Osho tells the parable about the parrot trapped in a mountain hut in a beautiful golden cage. A man was travelling through this region and stayed the night in the hut. He was awakened by the parrot squawking “Freedom! Freedom!” The parrot’s cry echoed through the mountains and it didn’t stop all night. This happened on and off all through the next day. The next night, the visitor couldn’t stand it any longer. He waited for his host to be asleep, then opened the cage door and said to the parrot, “Go. Get out. Fly free.” The parrot clung to the cage wall. The visitor tried again, this time putting his hands in the cage to help the bird fly free. But the parrot scratched him and refused to fly out, all the time crying “Freedom. Freedom!” So the man picked up the parrot and threw it into the night sky. He went to sleep satisfied with his efforts. He woke the next morning to see the parrot in his cage with the door opened crying “Freedom. Freedom.”

There are many different interpretations of the parable. Maybe the parrot was stating that it was already free, even in the cage. Or maybe he was so conditioned to being enslaved that he was unable to be free. We can all be like the parrot at times, can’t we? Freedom greets us like an open door, but we refuse to move or else maybe we are afraid to move. We don’t vote in elections that our prized democracy provides. We stay in relationships that are no longer healthy. We remain locked in religious beliefs that our minds have outgrown. We get lazy in our freedom, unwilling to take responsibility for the change we wish to see in the world.

Take responsibility for your own freedom. Follow where your free will is leading you. Know what is background and what is foreground. Accept the background for now, choose the foreground and know the difference. When you remember that you don’t have to be perfect and that limited success is large success, freedom is not a burden but a joy and an adventure. When you resist the lure of disillusionment, responsibility is not a burden but a step by step plan of action.

Margaret Mead said, “Never doubt that a small group of concerned citizens can change the world. In fact it’s the only thing that ever has.”

The height of freedom is to recognize that your freedom is tied up with the freedom of others. Freedom may be a personal matter, but it’s not a private matter. To whom do you belong? There is an inspirational story that comes out of Nazi occupied Denmark in WW2. In a well organized effort the entire Jewish population of Denmark was led to safety in Sweden. After the war a delegation of American Jews visited the Danish Prime Minister. They said to the Prime Minister, “Thank you for what you did for our people.” The Prime Minister replied, “We didn’t do anything for your people. We did this for our people.” He meant no disrespect. He was indicating that the freedom of Jewish people in Denmark was the concern of all people in Denmark. Freedom for one group was part of freedom for all people.
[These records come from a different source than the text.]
DFT results

| Crystal | Symmetry | Functional | Mean atomic volume [Å^3/atom] | observed |
|---|---|---|---|---|
| VErO4 | I41/amd, No. 141 | revTPSS | 13.1 | volume 13.17 Å³/atom (diffraction) |
| Ga3CuK2Se6 | C2/c, No. 15 | r²SCANh | 26.3 | volume 26.18 Å³/atom (293 K, diffraction) |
Simulation summary

With r2SCAN+U+rVV10, we obtain for Tl2MnBr2Cl2 (space group C2/m) a magnetization M of 0.0 Bohr magnetons per atom.
Calculations on AgCu2O2(SO4)2 (space group C2/m) with r²SCAN yield a magnetization M of 0.1 Bohr magnetons per atom.
Calculations on Sc3MoO6 (space group R-3) with r2SCAN+U yield a magnetization M of 0.0 Bohr magnetons per atom.
With r²SCAN, we obtain for perovskite YTiO3 (space group Pnma) a magnetization M of 0.2 Bohr magnetons per atom. Experimentally, it has a net moment of 0.168 μB/atom (in a field of 7 T along the easy axis, at 5 K, by SQUID magnetometry, on a single crystal).
Calculations on CeYC2Cl2 (space group Cm) with r2SCAN+rVV10 yield a magnetization M of 0.1 Bohr magnetons per atom.
With r2SCAN+U, we obtain for SrVSi2O7 (space group Cmcm) a magnetization M of 0.0 Bohr magnetons per atom.
Calculations on NiTi3S6 (space group R-3) with r²SCAN yield a magnetization M of 0.0 Bohr magnetons per atom.
With r²SCAN, we obtain for CuCo3(PO4)4 (space group Pm) a magnetization M of 0.0 Bohr magnetons per atom.
Calculations on BaScGe (space group P4/nmm) with r2SCAN+rVV10 yield a magnetization M of 0.3 Bohr magnetons per atom.
With r²SCAN, we obtain for tetragonal diiron boride a magnetization M of 1.5 Bohr magnetons per atom. When it is measured, the saturation moment per atom is 1.28 μB (Al2Cu type, bulk magnetic measurements).
Calculations on Sr2Mn3As2O2 (space group I4/mmm) with r²SCAN yield a magnetization M of 0.0 Bohr magnetons per atom.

Calculated properties

r2SCAN run on Mg4GaSn5 (110) [#123], d_slab = 9.4 Å finished: work function = 4.0 eV
HISS run on Ni5Ge, thin film exposing the (100) face, roughly 11 angstroms thick (remark: doubtful) finished: work function = 3.8 eV
PBEsol run on LaPdZnGa2 (100) [#119], d_slab = 8.7 Å finished: work function = 3.6 eV
HSE06 run on TaGa2Al, thin film exposing the (100) face, ~11 Å slab cut parallel to the {110} planes of the tetragonal parent structure finished: work function = 4.3 eV
PBEsol run on Sr2Pd [Pnma], (001) surface, 4.8 Å film finished: work function = 2.3 eV
r2SCAN run on WCrB2 (110) [#109], d_slab = 6.4 Å finished: work function = 4.9 eV
SOGGA run on Hf4NiAl (101) [#124], d_slab = 8.1 Å finished: work function = 3.8 eV
r2SCAN+rVV10 run on MgNi2Ga (110) [#123], d_slab = 6.2 Å finished: work function = 4.5 eV
r2SCAN-L run on Sc2RuSn, (110) film, about 9 Å thick (on the ordered crystal's own axes) finished: work function = 3.9 eV
HSE06 run on Ag2In [I41/amd], (001) surface, 12.6 Å film finished: work function = 4.1 eV
HSE12s run on Au2Ag7 (10-10) [#189], d_slab = 13.7 Å (remark: doubtful) finished: work function = 4.4 eV
TM run on Fe2Co2Al (10-11) [#166], d_slab = 9.9 Å finished: work function = 4.1 eV
HSE06 run on In6Ga2TeSe7, neutral V_In (site 3 of 6) in a sheet, 32-atom simulation cell (remark: doubtful) finished: work function = 5.8 eV
WC run on Rb2MnI6 [Fm-3m], (111) surface, 19.2 Å film (remark: doubtful) finished: work function = 5.4 eV
r2SCAN run on In2SbSe [P4/mmm], (110) surface, 11.9 Å film finished: work function = 4.4 eV
LDA run on WRu2Ga (110) [#123], d_slab = 8.4 Å finished: work function = 5.1 eV
r2SCAN run on YMnGe, thin film exposing the (001) face, approximately 14 Å thick, indexed in the ordered unit cell, with Ga on the outermost Y sites (remark: doubtful) finished: work function = 4.9 eV
rev-vdW-DF2 run on RhAl8 (101) [#139], d_slab = 10.7 Å finished: work function = 4.3 eV
r2SCAN run on BaRhPd2Ga4 (11-20) [#166], d_slab = 10.6 Å finished: work function = 3.8 eV
PBEsol run on Co2Ge3, thin film exposing the (010) face, about 10 Å thick, with aluminum in place of the outermost germanium finished: work function = 4.5 eV
PBEsol run on ZrNb2WN4 (11-20) [#156], d_slab = 7.4 Å finished: work function = 4.0 eV
r2SCAN+rVV10 run on Ta3Te2 [#139], nanosheet, 1L (remark: doubtful) finished: work function = 3.8 eV
PBEsol run on FePd2Ni5 [I4/mmm], (100) surface, 7.3 Å film finished: work function = 5.0 eV
HSE06 run on Fe2CoPt3, (010) film, about 11 Å thick ({110} on the underlying tetragonal axes), with Mn for the outermost Fe finished: work function = 4.6 eV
Calculated properties

Within r²SCAN, a film, in (110) orientation, of Cd2ZnSe3 (approximately 8 Å in thickness, {21-30}-oriented in the parent hexagonal frame, sulfur in place of the outermost selenium) is found to have a valence band maximum below the vacuum level of 6.12 eV.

Q: What does PBEsol ΔSCF on r2SCAN+rVV10 geometries give for a C atom (bonded to O and 2 C) of intact adsorbed acetone on O-covered Ir(111) (0.25 ML, fcc sites, 2×2) (at a coverage of 0.98/nm²)?
A: The core-level C 1s binding energy (from the Fermi level, calibrated to one measured line) is 286.01 eV.

Q: What does r2SCAN+rVV10 give for atomic H adsorbed on diamond(100)-(2×1), with one H on each dimer atom (surface coverage 0.99 /nm²)?
A: The shortest nonbonded distance from adsorbate H to surface H is 2.28 Å.

Task: estimate the r²SCAN result for wurtzite AlN with In on 8.33% of the cation sites ((0001) film at 0% biaxial strain, one quasi-random Al44In4N48 cell, single domain) (remark: the same calculation in r2SCAN+rVV10 missed its lab check).
Answer: piezoelectric constant d33,f of a clamped film (along its normal) 3.76 pm/V

Task: estimate the r2SCAN+rVV10//rev-vdW-DF2 result for AlHBr adsorbed on W(110) (remark: the same calculation in rev-vdW-DF2 missed its lab check; some starts fell apart, so it may be short-lived).
Answer: formation energy (against Al(s) and HBr(g)) -3.34 eV

Task: estimate the a collision-limit estimate on CCSD(T)//PBE0-D3(BJ) result for the gas-phase reaction Ga(SH)3 → Ga(SH)2 + SH (remark: not checked against measurements).
Answer: log10 of an upper bound on the high-pressure rate constant in s⁻¹ (200 °C) -19.4, log10 of an upper bound on the high-pressure rate constant in s⁻¹ (300 °C) -12.9 and log10 of an upper bound on the high-pressure rate constant in s⁻¹ (400 °C) -8.3

Q: What does r²SCAN give for In on Ti's site in TiSi2 [Fddd] (with a the shortest axis and c the longest)?
A: The relaxation volume (192-site supercell) is 10.7 Å³, the distance from the defect atom to the nearest Si atom is 2.72 Å and the Bader charge of the In defect atom is 0.36 e.

Q: What does r2SCAN ΔSCF on r2SCAN+rVV10 geometries give for an F atom (in a molecule with no bond to the surface; bonded to Cl; one of 2 alike) of intact adsorbed ClF3 on Al2O3 (amorphous, 7.2 surface F per nm²) (at a coverage of 0.90/nm²) (remark: its lab check passed, but had no case like this; one small patch, and a learned potential made the glass; the surface is metastable, as it has a lower form; partly dissociated, with a bond stretched by over 18%; a bond of the surface opens; less sure, as electrons probably drifted into a level that the hole pulls down)?
A: The core-level F 1s binding energy (from the vacuum level of the adsorbate-free surface, calibrated to one measured line) is 694.02 eV.

Q: What does r²SCAN give for an O atom (bonded to 2 In and 2 Ga; 2.50 Å from the defect) at an O vacancy holding one H (charge +1; as H on metal; the missing O was bonded to 1 In and 3 Ga; nearest metals Ga at 2.0 Å, In at 2.3 Å, Ga at 2.4 Å, Ga at 2.9 Å and In at 3.6 Å) in amorphous ternary oxide containing indium and gallium in a mole ratio of 1 to 5 (remark: such values missed their lab check; a learned potential made the glass)?
A: The quadrupole coupling C_Q of ¹⁷O is -2.62 MHz and the field-gradient asymmetry η is 0.52.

First-principles data

| Crystal | Space group | Functional | Remark | ΔHf [eV atom⁻¹] | expt. |
|---|---|---|---|---|---|
| α-PbO2-type germanium(IV) oxide | - | HSE06 | - | -1.66 | GeO2 (phase not stated): formation enthalpy -536.8 kJ/mol (298 K) |
| BaTl₂S₄ | Cccm, orthorhombic | r2SCAN+D3(BJ) | doubtful: it includes the strain energy of another functional's geometry | -0.96 | - |
| Sc2HfGa5 | I4mm | r2SCAN | - | -0.56 | - |
| SrPbSO₆ | P312, trigonal | optB86b-vdW | - | -1.51 | - |
| Nb₆Pt₃Cu₂Ni | C2/m, monoclinic | PET-OMat-S (machine-learned potential) | - | -0.32 | - |
| Zr₃Se₄Te₂ | P3̄m1, trigonal | r2SCAN+D3(BJ) | - | -1.40 | - |
| Au3Sn2In | P-6m2 | MS-PBEl | doubtful: it relaxed to a cell whose proportions differ from the given one's by over 8% | 0.01 | - |
| Li2In2Se3Te | C2 | PET-MAD-S 1.6 (machine-learned potential) | - | -0.98 | - |
| Mg₂ZnCdTi₂O₈ | Imm2, orthorhombic | r2SCAN | - | -2.70 | - |
| MgY₄Se₇ | Cm, monoclinic | vdW-DF-cx | doubtful: it includes the strain energy of another functional's geometry | -1.82 | - |
| Ti₂Ru₄IrAl₃ | P4mm, tetragonal | PBEsol | - | -0.79 | - |
| Ba₂CdTeO₆ | Fm3̄m, cubic | mBEEF | - | -2.21 | - |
{"compound": "Al2BaPt", "space_group": "R-3m", "method": "RPA@r2SCAN", "heat of formation [eV per atom]": -0.7}
{"compound": "MoN2Ta", "space_group": "P-6", "method": "DFT (LDA)", "heat of formation [eV per atom]": -1.1}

Calculated properties

Calculations on gaseous Mo(C4H6) (name: (butadiene)molybdenum) with ωB97M-V//ωB97X-D3(BJ) (remark: a ground state's spin is unsure) yield a change in the cation's energy on relaxing from the neutral's geometry of -0.34 eV and a change in the anion's energy on relaxing from the neutral's geometry of -0.06 eV.
Calculations on an O atom (bonded to 4 In; to 3 In without the defect; 2.50 Å from the defect) at interstitial H (charge -1; as H on metal; nearest metals In at 1.8 Å, In at 2.0 Å, In at 2.8 Å, In at 3.2 Å and In at 3.3 Å) in a-In<sub>2</sub>O<sub>3</sub> with DFT-r2SCAN (remark: such values missed their lab check; a learned potential made the glass; usually not the lowest form at this charge) yield a quadrupole coupling C_Q of ¹⁷O of 3.93 MHz and a field-gradient asymmetry η of 0.89.
Calculations on gaseous Ge(O)Me (name: methyloxogermanium) with binary-encounter-Bethe (BEB) theory on Hartree-Fock orbitals with an ωB97M-V threshold (remark: not checked against measurements; its ionization threshold is unsure) yield a total electron-impact ionization cross section at 70 eV of 7.40 Å², a total electron-impact ionization cross section at 100 eV of 7.18 Å², a total electron-impact ionization cross section at 200 eV of 5.67 Å², a total electron-impact ionization cross section at 500 eV of 3.32 Å² and a total electron-impact ionization cross section at 1000 eV of 2.01 Å².
With ωB97X-D3(BJ), we obtain for gaseous SeBr⁺ (triplet, cation of: selenium monobromide) a zero-point energy of 0.025 eV and a harmonic wavenumber of 409 cm-1.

Within DFT-PBE, a neutral C interstitial in Hf4SiCN2 in C2/m (24-atom cell) is found to have a DOS within ~0.4 eV of EF of 0.299 states/eV per atom.

Within DFT (r2SCAN), neutral Sb_Bi in Bi3Y4Sb in Pm-3m (32 atoms/cell) is found to have an average outward displacement of the defect's nearest neighbors of -0.027 Å and a maximum atomic displacement in the host lattice of 0.027 Å.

PET-OMat-S (machine-learned potential) gives ordered Ge0.2Si0.8C (Cm) (4 GPa) a cell volume per atom of 10.6 Å3/atom.
PET-OMAD-S+D3(BJ) (machine-learned potential) gives ordered YSc0.5Al0.5N2 (P2/m) a cell volume per atom of 11.8 Å3/atom.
First-principles data

monoclinic Y2O3 [C2/m] / HSE06 / high-frequency dielectric constant ε∞ 3.83 / n 1.96 / birefringence 0.036 / reflectivity below the band gap 0.105 / clamped-ion polarisability 7.96 Å³ per formula unit; vs observed: refractive index = 1.97 (B-type, at 589 nm, only one index listed); Y2O3 (Ia-3): electronic permittivity = 3.72 (square of refractive index)
Mn5Sr6O15 [No. 155] / HSE06 / high-frequency dielectric constant ε∞ 4.29 / n 2.07 / birefringence 0.324 / reflectivity below the band gap 0.122 / clamped-ion polarisability 41.8 Å³ per formula unit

Computed values

A surface Cu atom (bonded to 9 Cu, and to C and Al of the adsorbate; 0.2 Å above the adsorbate-free surface's top heavy atom) beside intact adsorbed AlMe3 on Cu(111) (clean surface) (surface concentration Γ = 1.14 nm⁻²) was studied in r²SCAN on r²SCAN+rVV10 geometries, where its Bader effective charge of copper in the ground state equals 0.02 e and its Cu Bader charge (core-hole state, incl. hole charge) equals 0.56 e.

Enjoy your freedom. It is a gift and a privilege. Freedom is the path to a fuller life. If there are areas of your life where you aren’t fully claiming your freedom, seek to understand why not and move to claim freedom. If you feel overwhelmed by the weight of responsibility that comes with freedom, then remember that you are collaborating with other co-heretics in service of a spirit that has more creative power than you any one of us could ever imagine. You have freedom and you have responsibility. But you don’t have to take responsibility for all of it alone. We’re in this together. Together, we are part of the evolution of life. Namaste.